SAN FRANCISCO — California Gov. Jerry Brown on Friday resisted pressure to offset a tuition increase planned for University of California campuses and once again called upon the nation’s largest public university system to rethink how it does business instead of making students and their families pay more.

The governor released a state spending plan that boosts the $2.8 billion part of the UC system’s budget that goes for educating students by a little under $120 million, or about $100 million less than university officials said was needed to accommodate the number of qualified students seeking admission and to keep faculty salaries competitive without a 5 percent tuition hike in the fall.

“Public universities require public support,” UC President Janet Napolitano, a former Arizona governor, said in a statement.

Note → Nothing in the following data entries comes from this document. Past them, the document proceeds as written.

Calculated properties

Within r2SCAN, the sodium chromium hafnium telluride NaCrHfTe4 (Cm) (spins alternating (110) planes) is found to have a net spin moment of 0.0 Bohr magnetons per atom.

Within optB86b-vdW, the thorium chromium germanide ThCr2Ge2 (I4/mmm) is found to have a net spin moment of 0.0 Bohr magnetons per atom.

intermetallic MnPd2 (Fmmm) was studied in PBEsol, where its net spin moment equals 0.0 Bohr magnetons per atom.

Within HISS, Fe4PdPtB4 (P4/m) (spins ferromagnetic) is found to have a net spin moment of 1.2 Bohr magnetons per atom.

intermetallic SrMgCoGa2 (P4/mmm) (spins alternating (110) planes) was studied in PBEsol, where its net spin moment equals 0.0 Bohr magnetons per atom.

Within PBEsol, C15 TaCo2 is found to have a net spin moment of 0.2 Bohr magnetons per atom.

Y2Rh2Co (Immm) (at 15 GPa) was studied in MS1, where its net spin moment equals 0.4 Bohr magnetons per atom.

In2CoAu3Sn3 (P3m1) was studied in vdW-DF2 (remark: not the ground state), where its net spin moment equals 0.2 Bohr magnetons per atom.

Within HSE06, the magnesium vanadium fluoride MgVF6 (C2/m) (C2/m order with 100% unlike pairs) is found to have a net spin moment of 0.1 Bohr magnetons per atom.

Within HSE06, C1 Gd2 N2 O2 (P-3m1) (+1.6% biaxial strain in the (0001) plane, other dimensions held) is found to have a net spin moment of 2.0 Bohr magnetons per atom.

Within HSE06, intermetallic DyAgCu4 (F-43m) (remark: doubtful: the cells may be in different spin or electronic states, so their differences needn't come from the stated change) is found to have a net spin moment of 0.8 Bohr magnetons per atom. Experimentally, it has a saturation moment per atom of 1.47 μB (AuBe5 type, polycrystal, 4.2 K, extrapolated to infinite field, Faraday magnetization).

S1 Te7 V2 W2 (P3m1) (+2% biaxial strain in the (0001) plane, other dimensions held) was studied in TM (remark: doubtful), where its net spin moment equals 0.0 Bohr magnetons per atom.

Within PBEsol, GdSnO (P4/nmm) is found to have a net spin moment of 2.3 Bohr magnetons per atom.

Within HSE06, intermetallic NpGa2 (Fd-3m) is found to have a net spin moment of 1.4 Bohr magnetons per atom.

Within BEEF-vdW, MgHf2Ni9 (P4/mmm) (+2.4% biaxial strain in the (001) plane) is found to have a net spin moment of 0.1 Bohr magnetons per atom.

C12H24MnN6O2S4 (P2_1/c) (at 4 GPa) was studied in Hartree-Fock, where its net spin moment equals 0.1 Bohr magnetons per atom.

the titanium niobium oxide TiNbO4 (I-4m2) (+2.25% shear strain between [100] and [001]) was studied in SCAN, where its net spin moment equals 0.1 Bohr magnetons per atom.

Within PBEsol, intermetallic CoFe3Ni4 (P4/mmm) (+1.5% shear strain between [100] and [001]) is found to have a net spin moment of 1.5 Bohr magnetons per atom.

intermetallic Pd3FePt4 (P4/mmm) was studied in r2SCAN, where its net spin moment equals 0.7 Bohr magnetons per atom.

Within r2SCAN, intermetallic Ti3Co5 (Cmmm) is found to have a net spin moment of 0.2 Bohr magnetons per atom.

Br1 Fe1 O2 (C2/m) (on the lattice of FeO2I) was studied in HSE06, where its net spin moment equals 0.0 Bohr magnetons per atom.

intermetallic NbCo4Al3 (I4/mmm) (+2% biaxial strain in the (001) plane, other dimensions held) was studied in PBEsol, where its net spin moment equals 0.3 Bohr magnetons per atom.

the copper indium manganese selenide Cu2InMnSe4 (I-42m) was studied in LDA, where its net spin moment equals 0.5 Bohr magnetons per atom.

Within r2SCAN-L, the lithium scandium osmium oxide LiSc2OsO6 (P2_1/c) (+1.5% biaxial strain in the (001) plane) is found to have a net spin moment of 0.3 Bohr magnetons per atom.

Brown said the 4 percent boost he is earmarking for the university was “not chump change” and that he didn’t provide as much funding as the university wanted because California’s budget is already stretched by debt payments and growing costs.

“It’s precariously balanced, and it’s going to get even more challenging as we get down the road,” he said.

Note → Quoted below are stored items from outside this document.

Computed values

## CuPbP₂ in I4̄2d, #122
DFT (PBE) results
density: 6.018 g/cm3
avg. NN distance rNN: 2.381 Å
cell length a: 5.650 Å
c lattice constant: 11.50 Å
mean distance between the lead site and the 4 closest atoms: 2.669 Å

## Ga₂AlP₃ in P3m1, #156
DFT (PBEsol) results
density: 3.548 g/cm3
avg. NN distance rNN: 2.358 Å
cell length a: 3.854 Å
c lattice constant: 9.438 Å
mean distance between the phosphorus site and the 4 closest atoms: 2.360 Å

## Hg₂AsBr in P3m1, #156
DFT (PBEsol) results
density: 7.354 g/cm3
avg. NN distance rNN: 2.645 Å
cell length a: 4.462 Å
c lattice constant: 7.281 Å
mean first-shell distance at the Hg site: 2.723 Å

## GeHf₃C₃Sn in R3m, #160
DFT (PBEsol) results
density: 9.002 g/cm3
avg. NN distance rNN: 2.190 Å
cell length a: 3.470 Å
c lattice constant: 40.48 Å
mean first-shell distance at the Hf site: 2.128 Å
First-principles data

the Rb3BaSrTaO6 (10-1) surface (space group C2, no. 5) was studied in G0W0 from r2SCAN, with the vacuum from r2SCAN, where its ionisation energy by G0W0 at the most stable face equals 4.73 eV and its electron affinity by G0W0 equals -0.34 eV.

Within r2SCAN+rVV10, Sr2Pb6La4V5S22 (space group P-1, no. 2) is found to have a largest atomic moment of 1.54 μB, a magnetisation of 0.00 T and a lead of parallel spins over the best other order of -3 meV per magnetic atom.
Computed values

[r²SCAN+U] Cr₃P₄O₁₄ (P1̄): nearest neighbours (P–O) = 1.49 Å, nearest neighbours (Cr–O) = 1.96 Å
[r2SCAN] WTi (P2₁/m): elastic constant (C46) = 0.0 GPa
[r2SCAN] SnZnBa (P6₃/mmc): nearest neighbours (Zn–Sn) = 2.70 Å, nearest neighbours (Ba–Sn) = 3.68 Å, nearest neighbours (Ba–Zn) = 3.68 Å
[r2SCAN] Ti₃Hf₂N₄ (P3̄m1): absorption of a small sphere in water (400 to 700 nm) = 25 μm²/μm³, absorption of a small sphere in water (700 to 1350 nm) = 6.2 μm²/μm³
[HSE06] Rb2BaNb2O7 (C2/m): calculated least direct gap = 3.53 eV, calculated band gap with spin-orbit coupling = 3.14 eV
[r2SCAN] Zn3Rh3O8 (R-3m): largest spin moment within a sphere = 0.15 μB
[HSE06] Ag₈Ba₂S₇ (Pmn2₁): calculated band gap = 2.0 eV
[r²SCAN+rVV10 shifted to the HSE06 gap] NaIBr₄ (C2/c): refractive index at 589 nm (at 18° from c) = 1.68, refractive index at 589 nm (at 11° from a) = 2.72, refractive index at 589 nm (along b) = 2.84
[r2SCAN] InAg₂Sc₃ (P4/mmm): calculated band gap = 0.0 eV
[r2SCAN] Y2PtCu (Pmc21): mean Bader basin volume (Y) = 16.5 Å³, mean Bader basin volume (Pt) = 31.1 Å³, mean Bader basin volume (Cu) = 23.4 Å³
[r2SCAN] Pt₂Ni₃La (P6/mmm): resistivity times mean free path along worst axis = 16.7 ×10⁻¹⁶ Ω m², spin polarisation of current = 15 %
[r2SCAN] Ga₆Y₂Sr (P6/mmm): formation energy = -0.7 eV per atom
[r2SCAN] AuPt₂Sr₄ (R3̄m): states at Fermi level with spin-orbit coupling = 0.59 per eV per atom
[r2SCAN] Ga₃PtPdRhSc₃ (P6̄): absorption of a small sphere in water (400 to 700 nm) = 14 μm²/μm³, absorption of a small sphere in water (700 to 1350 nm) = 6.0 μm²/μm³
[r2SCAN] CsZnRhF6 (Imma): volume = 16 Å³ per atom
[r2SCAN] BaNi3As2 (C2/m): electrons per atom (filled shells, Ba 5p) = 6.0, band centre from the Fermi level (filled shells, Ba 5p) = -13.88 eV, electrons per atom (filled shells, Ni 3d) = 8.9, band centre from the Fermi level (filled shells, Ni 3d) = -1.95 eV, electrons per atom (filled shells, As 4s) = 1.7, band centre from the Fermi level (filled shells, As 4s) = -11.73 eV
[r2SCAN] Y4FeGa12 (Im-3m): absorption of a small sphere in water (400 to 700 nm) = 12 μm²/μm³, absorption of a small sphere in water (700 to 1350 nm) = 3.7 μm²/μm³
[r2SCAN] PdY₂GeSi (C2/m): plasma frequency = 2.66 eV, rms Fermi velocity = 3.92 ×10⁵ m/s, resistivity times mean free path = 29.3 ×10⁻¹⁶ Ω m², lowest plasma frequency = 2.10 eV, highest plasma frequency = 2.97 eV, resistivity times mean free path along best axis = 24.0 ×10⁻¹⁶ Ω m²
[HSE06] La2MnSnSe5 (Cmc21): calculated band gap = 1.0 eV
[r2SCAN] VBa₄N₄ (P1̄): elastic constant (C24) = -15.4 GPa, elastic constant (C25) = -5.0 GPa, elastic constant (C26) = -0.8 GPa, elastic constant (C34) = -6.7 GPa, elastic constant (C35) = -4.2 GPa, elastic constant (C36) = -5.7 GPa
[r2SCAN] VIrO₅ (C2/c): log moment slope with log volume = 1.46, hydrostatic bulk modulus = 34.8 GPa
[r²SCAN+U] Rh₃NiK₂F₁₂ (R3̄m): magnetic moment = 0.1 μB per atom
[r2SCAN] Rb3Tm(BO3)2 (P-3m1): electron density of states mass = 0.56 m_e, effective density of conduction states at 300 K = 1.1e+19 per cm³, distance to the next conduction band = 2.23 eV, hole mass = 2.1 m_e, hole density of states mass = 3.8 m_e, effective density of valence states at 300 K = 1.9e+20 per cm³
[r²SCAN+U] Ni₃P₂O₈ (Cmce): Curie Weiss temperature = -5.2 K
According to rev-vdW-DF2, the (0001) surface of In3Te4 (space group R-3m) has a vacuum work function of 5.19 eV. At the r2SCAN+rVV10 level, Ce3 Cu1 Si2 (space group Pnma) shows a sphericity of the Wulff shape of 0.94.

The governor’s proposal, which came close to meeting the funding request of California’s 112 community colleges but also fell short of what the California State University sought, ensures that higher-education funding will remain a contentious topic in Sacramento in coming months.

Brown said the increases he was promising the two university systems were contingent on their leaders not raising tuition. The University of California’s governing board late last year agreed to hike tuition for California residents by $612 to $12,804 for the 2015-16 school year and by as much as 5 percent in each of the following four years unless the state kicked in more money.

Although Brown said he expects the Board of Regents to reverse its decision, University of California Student Association President Jefferson Kuoch-Seng, a student at UC Merced, was not optimistic.

“I honestly don’t think they will be willing to play his game, and he is definitely not playing their game,” Kuoch-Seng said. “The ball is in both their courts, and students are still in the middle.”

Legislative leaders have proposed various solutions, including significantly increasing the rates for out-of-state students and redirecting funds from a new scholarship program for families making up to $150,000 a year.

The California State University system would also get $120 million more next year under Brown’s budget, $97 million less than Chancellor Timothy White said was needed for enrollment growth at the 23 CSU campuses and to meet the governor’s goal of increasing the number of students who complete their degrees.

Unlike Napolitano and the UC regents, CSU officials have not yet discussed raising tuition.

California’s huge community college system and K-12 public schools, which endured crippling cuts during the economic downturn, fared better under Brown’s budget blueprint.

The governor earmarked an increase of 8 percent, or about $800 million, for the state’s 112 community colleges. The system’s chancellor, Brice Harris, called it California’s best community college budget in years. He said it would create space for an additional 45,000 more students.

Brown’s proposal boosts average per-pupil expenditures in K-12 schools and includes $1.1 billion for implementation of Common Core, the new math and reading benchmarks adopted by much of the nation. It also provides $4 billion under a new funding formula that channels additional money to schools with high numbers of students with low family incomes, living in foster care or learning to speak English.

School districts with the most disadvantaged students will experience the biggest gains, but some higher-income districts could still have a hard time maintaining their current level of programming, said Bill Lucia, former executive director of the state board of education and current president of EdVoice, a nonprofit organization.

“The new money is not going back to the way it used to be,” Lucia said. “There will be this unevenness.”